Since this is the most important step, we’ll leave it at this for now. In the next post, I’ll discuss how I actually talk to Cedar about stuff, and what I’ve seen work for me and other families.

In case you think I’m being unreasonable:

By the way, commercialism has been embedded in our skulls since birth in this country. I’m absolutely not trying to imply that I’m perfect and that other families are screwing up. It’s a process around my house too. I never thought, I mean really thought about the impact of stuff until maybe 10 years ago, and now, even for me, it can be hard to resist stuff at times (darn those old LPs and art supplies).

It’s about balance. I don’t believe in giving up everything we enjoy. Cedar and I own stuff, but we also don’t put stuff before our time together. If we did, there’s no way as a single mama, that I could afford to be at home with him, spending time with him. Additionally, some of our decisions around stuff have to do with the environment. Even if we can afford something, it’s important to note that it doesn’t mean we need, or even deeply want, that something. There are some choices we need to make if we care about the earth. Cedar and I make choices just like everyone else.

What choices are you currently making related to stuff? Are you happy with your choices? Or, do you wish your choices could be different?


Comments

6 Responses to “As a parent, do you understand the impact of the need for stuff?”
  1. DramaMama says:

    Wow – I know a family that’s worse than the one you mentioned. Long story – but I too make comments about what they could give up but they define NEEDS differently than we do. We are not all the way there ourselves, but we’re working on it. We have been limiting our purchases and made some drastic changes. We are trying to use the “something in, something out” rule too. I have worked hard, too, to limit the time spent lurking in clearance areas, checking out cheap stuff we might some day need! I have come a long way and that free feeling is amazing. I have so much more time to spend w/my son! That feeling is what drives me to say things to others who seem stuck back where I was…thanks for the encouraging post! I’m glad you’re spreading the word!

  2. Jennifer says:

    You hit it, the idea of true need vs. want is something not many people understand. It’s not how we’ve been programmed by society. There is a prevalent the grass is always greener and beat the neighbor mentality going on in our country. It’s sad. I keep trying to figure out how to define need vs. want for these families that just don’t get it, but nothing I say matters. I think the key, it just getting it, something has to click.

  3. Hil says:

    “I guarantee that if you’re already putting stuff ahead of time with your kids, they’re not going to understand why they shouldn’t want the extra gear and gadgets.”

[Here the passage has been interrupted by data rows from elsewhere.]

When orthorhombic CrB(100) (7.2-Å-thick slab) is calculated with PBEsol (remark: doubtful: the cells may be in different spin or electronic states, so their differences needn't come from the stated change), the work function is 4.60 eV. As measured, CrB (Cmcm) has a work function of 3.03 eV (298 K).

When the (10-10) facet of lithium barium magnesium silicide (Li<sub>2</sub>BaMg<sub>2</sub>Si<sub>2</sub>) (R-3m, #166) (5.2-Å-thick slab) is calculated with r2SCAN, the work function is 2.68 eV.

We ran PBEsol on a thin (101)-oriented layer of intermetallic Ta<sub>5</sub>Nb<sub>2</sub> (~10 Å slab cut parallel to {710} of the cubic parent structure, with Ti occupying the outermost Ta sites) and found that its work function is 3.58 eV.

When the (0001) facet of hafnium germanide (HfGe<sub>2</sub>) (P6<sub>2</sub>22, #180) (7.0-Å-thick slab) is calculated with HSEsol, the work function is 3.84 eV.

We ran rev-vdW-DF2 on a thin (110)-oriented layer of intermetallic MgY<sub>2</sub>Ag (thickness ~10 Å, Cu replacing the outermost Ag atoms) and found that its work function is 3.65 eV.

When the (101) surface of Ca5Mg4Al (P4/mmm) (7.6 Å film) is calculated with LDA, the work function is 3.05 eV.

We ran PBEsol on a thin (001)-oriented layer of intermetallic WCr (thickness ~12 Å, V replacing the outermost W atoms) (remark: doubtful) and found that its work function is 3.68 eV.

We ran WC on the (100) surface of TiPtSi2 (Pmn21) (6.0 Å film) and found that its work function is 4.62 eV.

When the (11-20) facet of zirconium cobalt phosphide (ZrCo<sub>2</sub>P<sub>2</sub>) (P-3m1, #164) (5.4-Å-thick slab) is calculated with MS-PBEl, the work function is 4.16 eV.

When the (100) surface of Mg2ScSn3 (Cmmm) (9.0 Å film) is calculated with LDA, the work function is 4.07 eV.

When Cu<sub>2</sub>GaAsSe<sub>4</sub>(100) (I-42m, #121) (8.5-Å-thick slab) is calculated with r2SCAN, the work function is 4.78 eV.

We ran PBEsol on intermetallic NbW<sub>2</sub>(10-10) (P-3m1, #164) (7.8-Å-thick slab) and found that its work function is 4.36 eV.

We ran HSE06 on the (001) surface of NbRh (P2/m) (18.0 Å film) and found that its work function is 4.37 eV.

When intermetallic Pd<sub>4</sub>Cu<sub>5</sub>(110) (I4/mmm, #139) (11.3-Å-thick slab) is calculated with r2SCAN, the work function is 4.78 eV.

We ran HSE06 on the (11-20) surface of Nb2BAs (P63/mmc) (5.0 Å film) and found that its work function is 4.23 eV.

We ran HSE06 on the (101) surface of Y5Au4Al (P4/mmm) (7.0 Å film) and found that its work function is 3.42 eV.

When a thin (110)-oriented layer of intermetallic MgZrZn<sub>2</sub> (thickness ~9 Å, Li replacing the outermost Mg atoms) is calculated with PBEsol, the work function is 3.81 eV.

We ran AM05 on intermetallic La<sub>3</sub>Co(001) (Pnma, #62) (13.0-Å-thick slab) and found that its work function is 1.59 eV.

We ran HSE06 on intermetallic Ta<sub>7</sub>V<sub>6</sub>(10-11) (R-3m, #166) (4.3-Å-thick slab) and found that its work function is 4.05 eV.

We ran r²SCAN+D3(BJ) on the (110) surface of Ca2ZnGa6 (C2/m) (20.1 Å film) and found that its work function is 3.26 eV.

When intermetallic Nb<sub>2</sub>RhCo<sub>2</sub>(100) (P4/mbm, #127) (6.7-Å-thick slab) is calculated with HSE06, the work function is 3.98 eV.

When the (001) surface of MnIr2Ni6 (P-1) (21.6 Å film) is calculated with PBEsol (remark: not the ground state), the work function is 4.67 eV.

We ran HSEsol on the (100) surface of Au2InSn (Pmmn) (8.5 Å film) and found that its work function is 4.48 eV.

We ran r2SCAN on the (001) surface of V2Pd5 (C2/c) (10.5 Å film) and found that its work function is 4.28 eV.

When the (110) facet of scandium telluride (ScTe) (P4/nmm, #129) (5.6-Å-thick slab) is calculated with BEEF-vdW, the work function is 3.86 eV.

When intermetallic Mg<sub>8</sub>Rh<sub>2</sub>Au(001) (C2/m, #12) (18.5-Å-thick slab) is calculated with BEEF-vdW, the work function is 3.78 eV.

We ran HSE06 on the (010) surface of Sr2ZnAl3 (Cm) (9.4 Å film) and found that its work function is 3.39 eV.

When the (110) surface of Ti2VFe (P4/mmm) (4.1 Å film) is calculated with HSE03, the work function is 4.12 eV.

We ran r²SCAN+SOC on intermetallic Pt<sub>2</sub>Pd<sub>3</sub>Zn<sub>2</sub>(100) (C2/m, #12) (13.1-Å-thick slab) and found that its work function is 4.77 eV.

We ran HSE06 on intermetallic NbRu<sub>2</sub>Fe(110) (P4/mmm, #123) (8.8-Å-thick slab) and found that its work function is 4.62 eV.

When a thin (10-10)-oriented layer of Y<sub>3</sub>Sb<sub>2</sub>Te (parent-cubic {211} orientation, with a thickness of about 11 Å) is calculated with PBEsol, the work function is 3.77 eV.

We ran r2SCAN on intermetallic Ni<sub>5</sub>Ga<sub>4</sub>Al(110) (P4/mmm, #123) (8.2-Å-thick slab) and found that its work function is 4.84 eV.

DFT results

Crystal & Symmetry & System & Functional & Remark & Result \\
\hline
In₄AsPSb₂ & Pm, #6 & uniaxially strained by +2% along [100] & GGA-PBE & - & energy relative to the unstrained cell 1.653 meV/atom; uniaxial stress, positive in tension 0.847 GPa \\
B2 LuAu & Pm-3m & +3% biaxial strain in the (001) plane & SevenNet-0 (machine-learned potential) & - & energy relative to the unstrained cell 9.386 meV/atom; mean in-plane stress, positive in tension 2.426 GPa \\
hexagonal close-packed Ir & - & -3% isotropic strain within the (112̄0) plane & GFN1-xTB (tight binding) & - & energy relative to the unstrained cell 34.24 meV/atom; mean in-plane stress, positive in tension -12.09 GPa \\
Co₃Mn & R3̄m, #166 & -0.5% isotropic strain within the (0001) plane & SevenNet-0 (machine-learned potential) & - & energy relative to the unstrained cell 0.664 meV/atom; mean in-plane stress, positive in tension -2.166 GPa \\
Ir₂GeSi & Pmn2₁, #31 & uniaxially strained by -3% along [100] & PET-OMAD-S (machine-learned potential) & - & energy relative to the unstrained cell 0.719 meV/atom; uniaxial stress, positive in tension -0.364 GPa \\
rhombohedral Sb & R3̄m, #166 & uniaxially strained by -0.75% along [0001] & GGA-PBEsol & - & energy relative to the unstrained cell 0.380 meV/atom; uniaxial stress, positive in tension -0.311 GPa \\
Fe2Co3Pt3 & P4mm & +1% uniaxial strain along [100], other dimensions held & PET-OMat-S (machine-learned potential) & - & energy relative to the unstrained cell 1.000 meV/atom; uniaxial stress, positive in tension 2.417 GPa \\
Hf₂SSe₂Te & - & sheet, ε_biax = -0.8% in plane & GGA-PBEsol & - & energy relative to the unstrained cell 1.333 meV/atom; mean in-plane stress, positive in tension -0.598 N/m \\
MoW₄N₅ & P6̄m2, #187 & +1% isotropic strain within the (0001) plane & SevenNet-0 (machine-learned potential) & - & energy relative to the unstrained cell 4.524 meV/atom; mean in-plane stress, positive in tension 6.763 GPa \\
Pb₆S₃SeTe₂ & P2/m, #10 & -1.5% isotropic strain within the (001) plane & GGA-PBE & - & energy relative to the unstrained cell 2.797 meV/atom; mean in-plane stress, positive in tension -1.010 GPa \\
Zn₃PSb & Pmm2, #25 & -1.2% isotropic strain within the (001) plane & MACE-MPA-0 (machine-learned potential) & - & energy relative to the unstrained cell 1.024 meV/atom; mean in-plane stress, positive in tension -0.636 GPa \\
FeCo & C2/m, #12 & uniaxially strained by +3% along [010] & SevenNet-0 (machine-learned potential) & - & energy relative to the unstrained cell 4.044 meV/atom; uniaxial stress, positive in tension 4.424 GPa \\
Cd6S3Se2Te & Cm & +1% uniaxial strain along [100], other dimensions held & PET-OMat-S (machine-learned potential) & - & energy relative to the unstrained cell 0.625 meV/atom; uniaxial stress, positive in tension 0.696 GPa \\
In3Ga3Al2N8 & Cm & +1.5% biaxial strain in the (100) plane & GFN1-xTB (tight binding) & - & energy relative to the unstrained cell 3.270 meV/atom; mean in-plane stress, positive in tension 2.378 GPa \\
InAlPAs & Pmm2 & -3% biaxial strain in the (001) plane & GGA-PBE & - & energy relative to the unstrained cell 14.65 meV/atom; mean in-plane stress, positive in tension -3.173 GPa \\
Zn₂MgO₃ & Imm2, #44 & uniaxial ε_[001] = +2.4%, ε⊥ = 0 & rigid-ion Morse (force field) & - & energy relative to the unstrained cell 3.298 meV/atom; uniaxial stress, positive in tension 3.703 GPa \\
TiSi₃C₄ & P3m1, #156 & +1.6% isotropic strain within the (0001) plane & PET-MAD-S 1.6+D3(BJ) (machine-learned potential) & - & energy relative to the unstrained cell 8.634 meV/atom; mean in-plane stress, positive in tension 7.730 GPa \\
Hf₂ZrS₄Se₂ & P3m1, #156 & -1% isotropic strain within the (0001) plane & PBE+D3(BJ) & - & energy relative to the unstrained cell 2.440 meV/atom; mean in-plane stress, positive in tension -1.634 GPa \\
2H-ZnS & - & +2% isotropic strain within the (101̄0) plane & Stillinger-Weber (force field) & - & energy relative to the unstrained cell 4.538 meV/atom; mean in-plane stress, positive in tension 1.790 GPa \\
Cs₂O₆IBr & Cm, #8 & -3% biaxial strain parallel to (001), zero out-of-plane strain & revPBE+D3(BJ) & - & energy relative to the unstrained cell 6.151 meV/atom; mean in-plane stress, positive in tension -1.760 GPa \\
Cu₇Ir & P4/mmm, #123 & uniaxially strained by -1.5% along [110] & SevenNet-l3i5 (machine-learned potential) & - & energy relative to the unstrained cell 1.199 meV/atom; uniaxial stress, positive in tension -2.162 GPa \\
wurtzite MgTe & - & -1% isotropic strain within the (112̄0) plane & GGA-PBE & - & energy relative to the unstrained cell 1.105 meV/atom; mean in-plane stress, positive in tension -0.500 GPa \\
Au2PdIn3Sn6 & Cm & -0.75% biaxial strain in the (100) plane & PET-OMAD-S (machine-learned potential) & - & energy relative to the unstrained cell 0.533 meV/atom; mean in-plane stress, positive in tension -0.451 GPa \\
YLaO₃ & P3m1, #156 & uniaxially strained by +2% along [0001] & MACE-MPA-0 (machine-learned potential) & - & energy relative to the unstrained cell 1.859 meV/atom; uniaxial stress, positive in tension 1.993 GPa \\
Ni₃Y₂LuSb₃ & P3m1, #156 & uniaxially strained by -1% along [112̄0] & PET-MAD-S 1.6+D3(BJ) (machine-learned potential) & - & energy relative to the unstrained cell 1.040 meV/atom; uniaxial stress, positive in tension -1.579 GPa \\
AlCuCl₄ & P2/m, #10 & uniaxially strained by -2.4% along [100] & HSE06 hybrid DFT & doubtful: it includes the strain energy of another functional's geometry & energy relative to the unstrained cell 5.944 meV/atom \\
Cd₄SSeTe₂ & P3m1, #156 & uniaxially strained by -2% along [0001] & Stillinger-Weber (force field) & - & energy relative to the unstrained cell 2.838 meV/atom; uniaxial stress, positive in tension -1.504 GPa \\
SnMgSeTe & P4/mmm, #123 & uniaxially strained by +1.5% along [110] & PET-OMat-S (machine-learned potential) & - & energy relative to the unstrained cell 1.870 meV/atom; uniaxial stress, positive in tension 1.431 GPa \\
VTiO₄ & P2₁/c, #14 & -1.5% biaxial strain parallel to (001), zero out-of-plane strain & PET-OMat-S (machine-learned potential) & - & energy relative to the unstrained cell 7.467 meV/atom; mean in-plane stress, positive in tension -7.833 GPa \\
Ga₃In₂PSb₄ & R3m, #160 & -3% isotropic strain within the (101̄0) plane & PET-MAD-S 1.6 (machine-learned potential) & - & energy relative to the unstrained cell 16.43 meV/atom; mean in-plane stress, positive in tension -3.026 GPa \\
cubic perovskite CsCdF3 & Pm-3m & +2% biaxial strain in the (001) plane, other dimensions held & SevenNet-0 (machine-learned potential) & - & energy relative to the unstrained cell 5.679 meV/atom; mean in-plane stress, positive in tension 2.259 GPa \\
SnNiSe & P2₁3, #198 & -3% biaxial strain parallel to (111), zero out-of-plane strain & PET-MAD-S 1.6 (machine-learned potential) & - & energy relative to the unstrained cell 26.00 meV/atom; mean in-plane stress, positive in tension -8.042 GPa \\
[r²SCAN] rhombohedral CsRbScAgF6 (space group R3): mean electron effective mass = 0.58 electron masses
[EAM (force field)] (101)-oriented tetragonal Ti2Co2Pd surface (space group P4/mbm), thickness t = 6.6 Å: surface energy = 1.73 J/m²
[rev-vdW-DF2] (100)-oriented tetragonal CaRuAsF surface (space group P4/nmm), thickness t = 4.0 Å: electron affinity = 4.14 eV
[HSE] monoclinic BaBiO3 (space group C2/m), Mn replacing Bi (site 1 of 2), on 1 of 6 sublattice sites: density of states within about 0.4 eV of the Fermi level = 0.099 states/eV per atom, spin polarisation near the Fermi level = -16.69 %, net spin moment of the cell = 3.497 μB, largest spin moment on one atom = 3.040 μB
[GGA-PBEsol] (100)-oriented tetragonal HfZn8 surface (space group I4/mmm), thickness t = 8.3 Å: work function = 4.37 eV
[PET-OMat-S (machine-learned potential)] In4NP3 (space group Pmm2), neutral In vacancy (next to 1 N), 32-atom cell, from the pure elements: formation energy = 3.98 eV
[GGA-PBEsol] (100)-oriented monoclinic IrSiTe surface (space group P21/c), thickness t = 5.8 Å (remark: doubtful: the gap is so narrow that the bands may be crossed or inverted): calculated smallest direct gap = 0.231 eV
[GGA-PBEsol] trigonal Cs2CoSeSF (space group P3m1) (remark: doubtful): hole mass (harmonic mean over directions) = 2.586 m_e
[r²SCAN] (11-20)-oriented trigonal In3AlN3P surface (space group P3m1), thickness t = 8.9 Å: surface energy = 0.57 J/m²
[BLYP] Ba2YS3, (10-10)-oriented slab, thickness ≈ 14 Å, indices referred to the ordered cell, Pb substituted for the outermost Ba: work function = 3.32 eV
[GGA-PBEsol] (110)-oriented orthorhombic SrScAgSSe2 surface (space group Cmcm), thickness t = 11.5 Å: electron affinity = 3.65 eV
[DFT-LDA] Mg2TaN3 (space group C2/m), Sn substituting for Ta, 1 in 6 (remark: doubtful: it includes the strain energy of another functional's geometry): substitution energy = 6.03 eV
[r²SCAN] B3Si (space group C2/m), Zn substituting for B (site 4 of 4), 1 in 48: substitution energy = 3.63 eV
[r²SCAN] L10 VIr (space group P4/mmm), Co replacing Ir, on 1 of 16 sublattice sites: density of states within about 0.4 eV of the Fermi level = 1.008 states/eV per atom
[rev-vdW-DF2] hexagonal NbSe2 (space group P63/mmc), Na replacing Nb (site 2 of 2), on 1 of 12 sublattice sites: substitution energy = 2.87 eV
[r²SCAN] Pt9Li2Ag (space group P-3m1): density = 17.57 g/cm³, mean distance to the nearest neighbour = 2.727 Å, lattice constant a = 5.504 Å, lattice constant c = 6.764 Å, mean distance from Ag to its 12 nearest neighbours = 2.775 Å, mean distance from Li to its 12 nearest neighbours = 2.745 Å
[rev-vdW-DF2] W4SnS10 (space group Cm), sheet, 1 layer: electron affinity = 5.61 eV
[PET-MAD-S 1.6 (machine-learned potential)] (100)-oriented monoclinic Li2HgHF6 surface (space group C2/m), thickness t = 11.2 Å: surface energy = 0.26 J/m²
[DD-r2SCANH] tetragonal Zn5In2S8 (space group I-4m2), Cd replacing Zn (site 2 of 2), on 1 of 10 sublattice sites: calculated widest gap near the Fermi level = 3.051 eV, calculated gap between filled and empty levels = 3.051 eV [experiment: undoped Zn5In2S8 (hexagonal): band gap 2.84 eV]
[SCAN+rVV10] rhombohedral Ga4Al3P2As5 (space group R3m), Fe replacing Ga (site 3 of 4), on 1 of 12 sublattice sites: net spin moment of the cell = 5 μB, largest spin moment on one atom = 3.571 μB
[DFT-LDA] monoclinic In2Ga2SSe3 (space group Pm) (remark: doubtful: it includes the strain energy of another functional's geometry): formation energy = -0.53 eV per atom
[SevenNet-0 (machine-learned potential)] (110)-oriented orthorhombic MoPt2Si2Ge surface (space group Pmc21), thickness t = 9.8 Å: surface energy = 0.99 J/m²
[r2SCAN+SOC] orthorhombic Sc8BiSb3S4 (space group Fmm2) (remark: doubtful: it includes the strain energy of another functional's geometry): energy of mixing from Sc2SbS and Sc2BiS in the Pmmn structure = 1.238 meV/atom
[HSE] monoclinic CuAuF5 (space group C2/c): calculated widest gap near the Fermi level = 3.639 eV, calculated gap between filled and empty levels = 3.639 eV, largest spin moment on one atom = 0.836 μB
[r²SCAN] Ru3CuAl8 (space group C2/m): calculated band gap = 0.00 eV
[HISS] ZrSHBr, 2D sheet (remark: doubtful): ionization potential = 7.77 eV
[r²SCAN] ilmenite-type ZnSiO3 (space group R-3): lattice constant a = 4.748 Å, lattice constant c = 13.77 Å [experiment: a = 4.746, c = 13.757 Å (ilmenite)]
[r2SCAN+SOC] CaZn3Ge2 (space group C2/m), (001) surface, 13.5 Å film: work function = 2.96 eV
[GGA-PBEsol] Fe2Pd8Au, (001)-oriented slab, thickness t ≈ 12 Å (ordered-cell indices): density of states within about 0.2 eV of the Fermi level = 0.771 states/eV per atom, spin polarisation near the Fermi level = -44.60 %, largest spin moment on one atom = 3.391 μB
[GGA-PBEsol] cubic ScHfIrCo (space group F-43m), neutral Ir antisite on the Hf site, 32-atom supercell, referenced to the pure elements: formation energy = 1.80 eV
[r²SCAN] (100)-oriented orthorhombic V2Pt3Pd surface (space group Cmmm), thickness t = 7.7 Å: density of states within about 0.2 eV of the Fermi level = 1.054 states/eV per atom
[HSE] (001)-oriented orthorhombic CoNiSi surface (space group Pnma), thickness t = 3.5 Å: net magnetic moment = 0.86 μB per atom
Computed values

Within OFR2, WIr7 (Fm-3m) is found to have an average DOS within approximately ±0.4 eV of the Fermi level of 0.732 states/eV per atom.

Within r2SCAN+rVV10, substitutional rhenium on the manganese site in MnAl (Pm-3m) (sublattice concentration 1/16) is found to have an average DOS within approximately ±0.4 eV of the Fermi level of 0.506 states/eV per atom, a spin polarization near E_F of -36.08 %, a total magnetic moment per cell of 48.6 Bohr magnetons and a largest single-site spin moment (m_max) of 3.473 Bohr magnetons.

Ta4Ir (I4/m) was studied in OFR2, where its average DOS within approximately ±0.4 eV of the Fermi level equals 0.652 states/eV per atom.

Within HSE06 hybrid DFT, substitutional cobalt on the silicon site in hexagonal Ti5Si3 (sublattice concentration 1/12) is found to have an average DOS within approximately ±0.4 eV of the Fermi level of 0.489 states/eV per atom.

Zr6AlGaP (P-6) was studied in AM05, where its average DOS within approximately ±0.4 eV of the Fermi level equals 0.985 states/eV per atom.

Within HSE06 hybrid DFT, substitutional sulfur on the selenium site (site 7 of 8) in Ta2WMoSe8 (P1) (sublattice concentration 1/16) (remark: doubtful: the cells may differ in a second way, such as a distortion that only some of them made, so their differences needn't come from the stated change) is found to have an average DOS within approximately ±0.4 eV of the Fermi level of 0.224 states/eV per atom.

Neutral antisite tungsten on the titanium sublattice in W2TiMoS8 (P3m1) (periodic cell with 48 atoms) was studied in GFN1-xTB (tight binding), where its average DOS within approximately ±0.4 eV of the Fermi level equals 0.286 states/eV per atom.

Within r2SCAN meta-GGA, a neutral Ir vacancy (site 3 of 3) in Mo2CrIr5 (Amm2) (32-atom cell) is found to have an average DOS within approximately ±0.4 eV of the Fermi level of 0.724 states/eV per atom.

Within DFT-LDA, substitutional tellurium on the selenium site in Zr2Se (P63/mmc) (sublattice concentration 1/8) is found to have an average DOS within approximately ±0.4 eV of the Fermi level of 0.626 states/eV per atom.

Substitutional arsenic on the silicon site in Y4SiPTe2 (P2/m) (sublattice concentration 1/4) was studied in DFT (PBEsol), where its average DOS within approximately ±0.4 eV of the Fermi level equals 0.303 states/eV per atom.

Substitutional tungsten on the scandium site in Mg6LaSc (P4/mmm) (sublattice concentration 1/4) was studied in r2SCAN+rVV10+SOC, where its average DOS within approximately ±0.4 eV of the Fermi level equals 0.568 states/eV per atom.

Within AM05, substitutional rhodium on the iron site in perovskite SrFeO3 (doped with 25% rhodium) is found to have an average DOS within approximately ±0.4 eV of the Fermi level of 0.390 states/eV per atom, a spin polarization near E_F of 10.64 %, a total magnetic moment per cell of 11.53 Bohr magnetons and a largest single-site spin moment (m_max) of 2.733 Bohr magnetons.

Within r2SCAN+D3(BJ), Ga6NAs4Sb (Cm) is found to have an average DOS within approximately ±0.4 eV of the Fermi level of 0.085 states/eV per atom.

Within HSE06+D3(BJ), a neutral nickel vacancy defect (8-fold site) in VNi2Te3 (P21/m) (periodic cell with 24 atoms) is found to have an average DOS within approximately ±0.4 eV of the Fermi level of 0.372 states/eV per atom.

Within r2SCAN+SOC, substitutional oxygen on the phosphorus site (site 3 of 5) in ordered Ta0.125Nb0.875P (Cmm2) (doped with 12.5% oxygen) is found to have an average DOS within approximately ±0.4 eV of the Fermi level of 0.326 states/eV per atom.

Within r2SCAN+SOC, S substituting for N (site 4 of 4) in In5N4P (Cm) (1 in 12) is found to have an average DOS within approximately ±0.4 eV of the Fermi level of 0.087 states/eV per atom.

Within HSE06 hybrid DFT, PtAuBi6 (C2/m) is found to have an average DOS within approximately ±0.4 eV of the Fermi level of 0.420 states/eV per atom.

Within WC, D03 Cu3Al is found to have an average DOS within approximately ±0.4 eV of the Fermi level of 0.263 states/eV per atom.

A neutral aluminum vacancy defect in Cu5AlP (P4/mmm) (periodic cell with 28 atoms) was studied in r2SCAN meta-GGA, where its average DOS within approximately ±0.4 eV of the Fermi level equals 0.301 states/eV per atom.

Within HSE06+D3(BJ), a neutral sulfur vacancy defect (next to 2 Mo and 1 Ti) in TiMo3S6Se2 (Pmm2) (periodic cell with 24 atoms) is found to have an average DOS within approximately ±0.4 eV of the Fermi level of 0.110 states/eV per atom.

A neutral platinum vacancy defect in Fe3PtNi4 (R-3m) (periodic cell with 32 atoms) was studied in r2SCAN meta-GGA, where its average DOS within approximately ±0.4 eV of the Fermi level equals 0.774 states/eV per atom, its spin polarization near E_F equals -65.57 %, its total magnetic moment per cell equals 49.09 Bohr magnetons and its largest single-site spin moment (m_max) equals 3.092 Bohr magnetons.

Substitutional tungsten on the vanadium site in Cu3V2O8 (P21/c) (sublattice concentration 1/4) was studied in DFT (PBEsol) (remark: not the ground state), where its average DOS within approximately ±0.4 eV of the Fermi level equals 0.288 states/eV per atom, its spin polarization near E_F equals -52.34 %, its total magnetic moment per cell equals 4.969 Bohr magnetons and its largest single-site spin moment (m_max) equals 0.558 Bohr magnetons.

Ti3V3Pt2 (R32) was studied in r2SCAN+rVV10, where its average DOS within approximately ±0.4 eV of the Fermi level equals 0.789 states/eV per atom and its formation energy referenced to the Pm-3n phases of Ti3Pt and V3Pt equals -23.57 meV atom⁻¹.

Within r2SCAN meta-GGA, Ba2ScHfO6 (Fm-3m) is found to have an average DOS within approximately ±0.4 eV of the Fermi level of 0.710 states/eV per atom.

    Absolutely true! The big “want” in our house is probably video games. I justify it by saying they can be educational, but we really overdo it.

  4. Jennifer says:

    Video games are likely the big want around here too. But Cedar wants games for the system at his dad’s not at my house. Luckily Ben (the ex) is pretty on board with eco and minimalist stuff, but I still think they could do with fewer games.

    Cedar can get selfish about them, and he doesn’t act selfish about anything else, which says to me, games aren’t the best idea for him. Too tempting.